Stockfish cod drying in traditional Norwegian facility, stacked floor to ceiling
Stockfish, air-dried cod that sustained coastal communities for centuries, depends on healthy fish populations supported by kelp forest ecosystems. Photo: Manxruler / Wikimedia Commons (Public Domain)

Sámi communities along the coast understood these interconnections through generations of observation. Traditionally, coastal Sámi pursued diverse livelihoods including fishing, hunting marine mammals, and seasonal movement between islands and fjords. Their traditional ecological knowledge recognized the relationships between habitat, fish populations, and sustainable harvest long before modern marine science formalized these concepts.

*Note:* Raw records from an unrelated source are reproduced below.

First-principles data

ScNi2P2 (P-3m1), neutral Ni vacancy, 30-atom cell, from the pure elements | HSE06 (remark: doubtful: it includes the strain energy of another functional's geometry) | formation energy E_f: 1.80 eV
Ca3PdNi (P21/m), (010) surface, 8.3 Å film | r2SCAN | surface formation energy: 0.84 J m⁻²
Rb2AgAuH6 (#139) | r2SCAN (remark: doubtful) | CBM effective mass: 0.84 mₑ
TiRuP (#189), (10-10) surface, 21.5 Å film | r2SCAN | density of electronic states g(E) within roughly 0.2 eV on either side of the Fermi level: 0.677 states/eV per atom
Ti3Pd4 (R-3), neutral Pd vacancy (8-fold site), 28-atom cell, Ti-rich | PET-OMAD-S (machine-learned potential) | formation energy E_f: 0.66 eV
lautite (CuAsS) (Pnma) | r2SCAN (remark: doubtful: it includes the strain energy of another functional's geometry) | E_f: -0.25 eV atom⁻¹; vs experiment: formation enthalpy = -64.3 kJ/mol (at 298 K, by electromotive force measurements)
WTiMo2Se8 (#25), neutral vacant molybdenum site (site 2 of 2), 24-atom cell, from the pure elements | rVV10 | formation energy E_f: 4.19 eV
NaF3 (#166), (11-20) surface, 7.4 Å film | HSE12 | calculated smallest direct gap: 4.825 eV
Co3Al3Si4 (#229), substitutional tin impurity at the aluminum site, 1 in 12 | HSE06 | density of electronic states g(E) within roughly 0.4 eV on either side of the Fermi level: 0.230 states/eV per atom
CoTeBr (#160) | PBEsol+DMFT | maximum PM-phase persistent d-shell moment: 0.036 Bohr magnetons | largest instantaneous d-shell magnetic moment: 1.358 Bohr magnetons
Pt9CuSn2 (#123), neutral antisite copper on the platinum sublattice (site 3 of 4), 24-atom cell, from the pure elements | PBEsol | formation energy E_f: 0.08 eV
Zr6AlO (#148), neutral vacant oxygen site, 32-atom cell | PBEsol | density of electronic states g(E) within roughly 0.4 eV on either side of the Fermi level: 0.991 states/eV per atom
AuTlSb (Pna21), neutral Au vacancy (site 2 of 2), 24-atom cell, from the pure elements | r2SCAN | formation energy E_f: 0.73 eV
ScFe2SnO6 (#146), substitutional bismuth impurity at the tin site, 1 in 4 | r2SCAN (remark: doubtful) | energy of substitution: 1.25 eV
Na2TaBiO6 (#146), substitutional mercury impurity at the sodium site (site 2 of 2), 1 in 8 | r2SCAN (remark: doubtful) | unit cell dimension c: 13.95 Å | average nearest-neighbor distance at the 3-coordinate dopant site: 2.228 Å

The restoration work in Porsangerfjord demonstrates what becomes possible when intervention targets the root cause. In 2013, researchers used 200 tons of quicklime to reduce sea urchin populations, and kelp recovered within a year at treated sites. The treatment proved remarkably selective; non-target species remained largely unaffected. Within months, divers documented lumpfish laying eggs among the new kelp stands, cod and pollock schools returning, and the gradual recolonization of invertebrates and crustaceans.

Interestingly, an invasive species has aided the recovery. Red king crabs, introduced to Russian waters decades ago and now expanding westward, prey heavily on sea urchins. The king crab contributed to kelp recovery even in untreated areas by keeping new generations of sea urchins at low levels, though native predators would be preferable for long-term ecosystem balance.

This resilience carries implications for marine restoration globally, but also demands humility. The recovery depends on maintaining predator populations, which means rethinking harvest pressures on species we’ve historically viewed as commodities rather than ecological keystones (cod, wolffish, haddock). It means recognizing that traditional foodways and marine ecosystem health are not competing interests but intimately linked expressions of coastal abundance. It’s the possibility of repair, the capacity of damaged systems to remember themselves back into being when we give them room to do so.